Your tasks ▸
1. Which people are mentioned by name in the passage about Peter Sutcliffe and his family? List all of them, giving each person once.
2. According to the passage about Peter Sutcliffe and his family, where did John Sutcliffe and Kathleen Coonan set up house?

Passage shown ▸
※ ※ ※
His murders were sexually-based and motivated, so it is important to know the attitude toward women of Peter and his family and of the society in which he grew up. ‘Women are for fryin’ bacon and for screwin’ ’ was a comment sometimes heard and always hanging in the atmosphere like the smell of bacon grease itself. One’s mother was of course different, almost holy, one simply didn’t think about one’s mother ever having had sexual relations with one’s father, or at worst she’d had them only with one’s father; she was somehow virginal, just as Mary the mother of Jesus has to be a virgin, because it makes her so much cleaner. A lack of realism in regard to women is at the core of Peter Sutcliffe’s strange deeds. It is significant that Peter, the firstborn of six children (the second, a boy, died in infancy), clung literally to his mother’s skirts until he was eight or nine or so, was easily bullied at school, and as a child was a disappointment to his extrovert and sports-loving father, John. Yet his father was to say later that if the family had ever got into straits, it would have been Peter who’d have helped them out, not Mick or Carl, because Peter really cared.

John Sutcliffe had married his fiancée Kathleen Coonan in 1945, as soon as he had been discharged from the Merchant Navy, and they had set up house on the outskirts of Bingley, Yorkshire. Peter was born in 1946. John had a job in a bakery then, but changed it for a weaver’s job in a wool mill, and he was usually on night shift. He loved playing cricket, and was active in local amateur dramatic societies.
※ ※ ※
Supplied material ▸
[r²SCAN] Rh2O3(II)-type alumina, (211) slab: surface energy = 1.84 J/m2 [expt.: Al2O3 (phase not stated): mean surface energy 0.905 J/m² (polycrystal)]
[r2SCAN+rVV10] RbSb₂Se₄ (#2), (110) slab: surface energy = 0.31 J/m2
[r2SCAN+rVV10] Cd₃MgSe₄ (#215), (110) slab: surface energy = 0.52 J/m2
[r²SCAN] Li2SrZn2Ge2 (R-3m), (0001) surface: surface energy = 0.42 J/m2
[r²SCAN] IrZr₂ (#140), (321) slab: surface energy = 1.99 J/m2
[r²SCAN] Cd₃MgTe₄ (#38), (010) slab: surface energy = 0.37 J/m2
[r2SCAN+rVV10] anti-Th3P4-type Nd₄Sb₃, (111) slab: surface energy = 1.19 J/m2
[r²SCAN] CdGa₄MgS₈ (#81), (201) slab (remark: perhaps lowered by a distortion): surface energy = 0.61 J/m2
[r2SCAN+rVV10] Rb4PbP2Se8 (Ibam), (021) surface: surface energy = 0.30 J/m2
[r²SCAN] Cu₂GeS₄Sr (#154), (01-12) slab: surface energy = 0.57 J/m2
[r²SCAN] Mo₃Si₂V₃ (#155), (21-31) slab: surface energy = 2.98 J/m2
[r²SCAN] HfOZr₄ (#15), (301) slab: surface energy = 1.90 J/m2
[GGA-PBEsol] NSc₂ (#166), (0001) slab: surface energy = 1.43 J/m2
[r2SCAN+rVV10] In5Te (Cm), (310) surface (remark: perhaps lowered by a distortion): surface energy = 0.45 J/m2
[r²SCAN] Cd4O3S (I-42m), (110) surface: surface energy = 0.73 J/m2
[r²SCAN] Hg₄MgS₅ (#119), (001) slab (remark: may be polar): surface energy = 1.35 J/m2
※ ※ ※
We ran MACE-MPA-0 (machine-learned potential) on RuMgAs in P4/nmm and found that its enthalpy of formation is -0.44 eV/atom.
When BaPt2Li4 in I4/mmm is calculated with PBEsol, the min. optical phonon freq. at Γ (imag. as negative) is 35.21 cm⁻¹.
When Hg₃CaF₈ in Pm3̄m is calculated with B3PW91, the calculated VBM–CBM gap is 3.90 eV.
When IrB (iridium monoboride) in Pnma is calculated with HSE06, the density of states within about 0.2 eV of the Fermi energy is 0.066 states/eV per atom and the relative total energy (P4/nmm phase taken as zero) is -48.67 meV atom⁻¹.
※ ※ ※
Responses to the tasks ▸
1. Peter Sutcliffe, Mary, Jesus, John Sutcliffe, Mick, Carl, Kathleen Coonan

2. On the outskirts of Bingley, Yorkshire.